I commenced my arangetram with an invocation piece called natyarangam and a Ganesha slokam. I followed it up with an alarippu in thisra nadai – interestingly, we had a bunch of young children counting 123, 123,… religiously, as my guru explained the concept behind it! My jathiswaram was set in ragam Vasantha and Rupaka talam with intricate and extensive foot work. I performed my favorite piece, Krishna shabdam next. One could appreciate the careful selection of my items from this point on!
The highlight of any bharatnatyam arangetram recital is varnam, and the composition was Samiyei azaithodi vaa, where the principal deity is Lord Shiva. One of the charnams of the varnam described Shiva as the one adored by Lord Vishnu (Saranganathan potrum mannavanadi); as I performed that part, it reminded me of this profound scene in the temple sanctum - enchanting Padmanabha in his blissful sleep and Lord Shiva in the form of Lingam waiting for Padmanabhaswamy to wake up and watch His cosmic dance! I felt truly blessed to perform this special piece in honor of Lord Vishnu and Shiva at the Shri Shiva Vishnu temple!
After a brief interval we proceeded with two padams - thumak chalathu, Saint Tusidas’ composition on Lord Rama as a charming baby; itu sahasamulu, Maharaja Swati Thirunal’s composition describing a young bride who tries to figure out why her sweet heart is indifferent with her, while the husband enjoys all the attention she gives him in that process. I concluded my performance with the thillana in ragam Dhanashree, another composition of Maharaja Swati Thirunal. What is said of the thillana is that the dancer dances in joy in rhythm with the temple bells and pleads to the dusk-colored Padmanabha to come and rescue her from her sorrows. All I could think at that point was gratitude to the Lord who made my dream come true after twenty-some months of my plea to Him! As the mangalam was played, a composition of Sri Badrachala Ramadasu, I paid my obeisance and gratitude to Lord Nataraja, musicians who helped in the audio recording of my performance and to my beloved Guru, who conducted my arangetram gracefully! And, it was an arangetram in the truest sense; I “ascended” on stage as an adult for the first time, without a rehearsal on stage!

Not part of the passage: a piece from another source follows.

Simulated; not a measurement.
{"formula": "MoFeNi14", "space_group": "P4/mmm", "property": "relaxed structure and formation energy", "method": {"name": "r²SCAN", "program": "dft", "known_error": "On magnetic metals in our tests, it missed measured formation enthalpies by 0.08 eV per atom and volumes by 2% on average. Its competing phases and elements may have used any of our builds. Put on one zero, their energies agreed within 0.13 meV per atom in nine of ten, but about one magnetic run in fifty ended in another state."}, "notes": ["A learned potential took the relaxation's first steps, and DFT finished it. No distortion of lower symmetry was looked for, except any that an order of spins or orbitals brings, so the crystal may be unstable against one.", "The hull is built from a list of measured and predicted phases of these elements, in the same method. Most of those were relaxed by a learned potential and then loosely by DFT, which in a few left the potential's cell as it was.", "In our tests the cohesive energies of 22 transition metals missed by 0.4 eV per atom on average, and a compound carries its elements' errors in proportion.", "The states at the Fermi level are averaged over about 0.1 eV.", "A label such as Ni1 counts that element's sites, in the structure's order.", "The formation energy is relative to bcc Mo, ferromagnetic bcc Fe and ferromagnetic fcc Ni.", "Our list of phases has no other structure of this formula, so none was compared.", "r²SCAN puts the magnetic metals Cr, Fe and Co too low in energy beside many of their compounds, so one that has been made can seem unstable, most of all where that element is among its competing phases. In our tests, the formation energies of CoSb, Co₂P, Zr₂Co, HfCo₂, FeGe, FeSi and Cr₃Si lay about 0.1 to 0.2 eV per atom above measured ones, but those of Pt's alloys with Cr or Fe (CrPt₃, FePt, FePt₃ and Fe₃Pt) lay about as far below.", "r²SCAN can give a metal moments that are too large, or that the real one lacks, and can choose the wrong order."], "structure": {"cell": {"a": 4.985, "c": 7.01}, "sites": [["Mo", "1a", 0, 0, 0], ["Fe", "1c", 0.5, 0.5, 0], ["Ni", "1b", 0, 0, 0.5], ["Ni", "1d", 0.5, 0.5, 0.5], ["Ni", "2e", 0, 0.5, 0.5], ["Ni", "2f", 0, 0.5, 0], ["Ni", "8r", 0.2515, 0.2515, 0.2534]], "relaxed_in": "r²SCAN", "before_relaxation": {"source": "a calculated one from the Alexandria database", "space_group": "P4/mmm", "cell": {"a": 5.037, "c": 7.077}, "sites": [["Mo", "1a", 0, 0, 0], ["Fe", "1c", 0.5, 0.5, 0], ["Ni", "1b", 0, 0, 0.5], ["Ni", "1d", 0.5, 0.5, 0.5], ["Ni", "2e", 0, 0.5, 0.5], ["Ni", "2f", 0, 0.5, 0], ["Ni", "8r", 0.2515, 0.2515, 0.2524]]}}, "values": {"formation_energy_eV_per_atom": -0.004, "energy_above_hull_meV_per_atom": 43, "cohesive_energy_eV_per_atom": 4.72, "band_gap_eV": 0.0, "states_at_fermi_level_per_eV_per_atom": 1.11, "unenhanced_sommerfeld_coefficient_mJ_per_K2_per_mol_of_atoms": 2.61, "density_g_per_cm3": 9.28, "volume_Å3_per_atom": 10.89, "magnetic_order": "ferromagnetic", "kind_of_order_is_decided_in_this_method": true, "net_moment_μB_per_formula_unit": 10.95, "dimensions_of_bonding": 3, "is_polar": false, "nearest_neighbours_Å": {"Ni–Ni": 2.46, "Fe–Ni": 2.49, "Mo–Ni": 2.49}, "neighbours": {"Mo": "12 Ni (4 at 2.49 and 8 at 2.51 Å) [cuboctahedron]", "Fe": "12 Ni at 2.49 Å [cuboctahedron]", "Ni1, Ni2 and Ni3": "12 Ni at 2.46 to 2.49 Å [cuboctahedron]", "Ni4": "2 Mo at 2.49 Å, 2 Fe at 2.49 Å and 8 Ni at 2.50 Å [cuboctahedron]", "Ni5": "10 Ni at 2.46 to 2.51 Å, 1 Fe at 2.49 Å and 1 Mo at 2.51 Å [cuboctahedron]"}, "shortest_distances_of_other_pairs_Å": {"Mo–Fe": 3.53}, "lowest_mixture_of_other_formulas": [{"formula": "FeNi8", "space_group": "I4/mmm", "share_of_atoms": 0.562, "formation_energy_eV_per_atom": -0.06, "structure_is_from": "Alexandria"}, {"formula": "MoNi3", "space_group": "Pmmn", "share_of_atoms": 0.25, "formation_energy_eV_per_atom": -0.054, "structure_is_from": "the Materials Project"}, {"formula": "Ni", "share_of_atoms": 0.188}], "energy_above_that_mixture_meV_per_atom": 43}, "run_times": {"relaxation_and_ground_state": ["The learned potential PET-OMat, first guess at the structure, which DFT may not use (16 atoms): 10 s on 4 vCPUs (AMD EPYC).", "r²SCAN single point, 4 runs (16 atoms): from 16 s (64 k-points, spin-polarised) to 48 s (256 k-points, spin-polarised, light settings) on 4 vCPUs, summing to 1.8 min.", "r²SCAN single point, 7 runs (spin-polarised): from 59 s (32 atoms, 128 k-points, light settings) to 3.9 min (64 atoms, 64 k-points, light settings) on 16 vCPUs (Intel Xeon), summing to 15 min.", "r²SCAN relaxation, 2 runs (spin-polarised): 33 s (16 atoms, 216 k-points, 5 steps) and 2.4 min (32 atoms, 120 k-points, 4 steps) on 16 vCPUs (Intel Xeon).", "r²SCAN single point (32 atoms, 128 k-points, spin-polarised, light settings): 53 s on 16 vCPUs (Intel Xeon).", "r²SCAN single point with band energies (16 atoms, 1,210 k-points, bands at 144 k-points, spin-polarised): 60 s on 16 vCPUs (Intel Xeon).", "Together these used 5.4 vCPU-hours."]}}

Today as I write my experience in this little piece of article, words fall short, pages fall short! In spite of numerous obstacles, I could pursue what I wished for because my passion for my dance was sincere and mattered more than anything else. The one message I would like to share here - I’m convinced that it is never late to pursue your ambitions as long as it is your own conviction! A very special thank you to Jeyanthi ma’m, as I fondly call her - she was the guiding light and gave unconditional support and motivation through this roller coaster of a ride! “You are the reason for what I have achieved today!!”